Well, yes - in both of these articles I got the impression he is collecting a set of generic partial truths to put a band-aid over a bad personal experience he has had. Point 5) in his article is certainly valid, and could be the subject of a lengthy article in itself.
An attitude of unconditional love solves all of these problems.
However, a typical American relationship these days is a carefully negotiated but unspoken contract between two egos who each immediately feel they are getting the worse end of the deal...and feel deceived and betrayed because they never would have agreed to enter the relationship at all unless they were sure it was a "win" for them. ;)
Prager is speaking to those betrayed egos on the male side. Most of popular culture today speaks solely to the betrayed egos on the female side, so Prager's article seems "reactionary" or "juvenile" to many women, who instantly sense the wrongness of what he is not quite saying but probably can't see the complimentary opposite wrongness in some of their own beliefs - wrongness that men, in turn, have no trouble instinctively sensing. Thus we have these argumentative threads on Free Republic that never get to any resolution.
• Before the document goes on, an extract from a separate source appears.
Si -1.232 11.171 9.61
Ni 1.232 11.171 9.61
Ni -2.467 3.365 11.415
Ni -1.331 5.62 11.498
Ni 3.762 5.633 11.503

As long as both sides are stuck in the ego, there is no way to get beyond this rather petty battlefield.
LOL. Exactly.
:-)
Oh puhLEEZE!
Now there’s a smart man!
Most women get that guys need it- a lot. But very few men understand the 'art' of turning on a woman. And laugh all you want, it is an art- yet an oh so simple one. Whoever said, 'you make love to a woman's mind', is for the most part, correct. I've always said, 'if you romance the lady, you get to f- the slut'. Its crude, but 100% true.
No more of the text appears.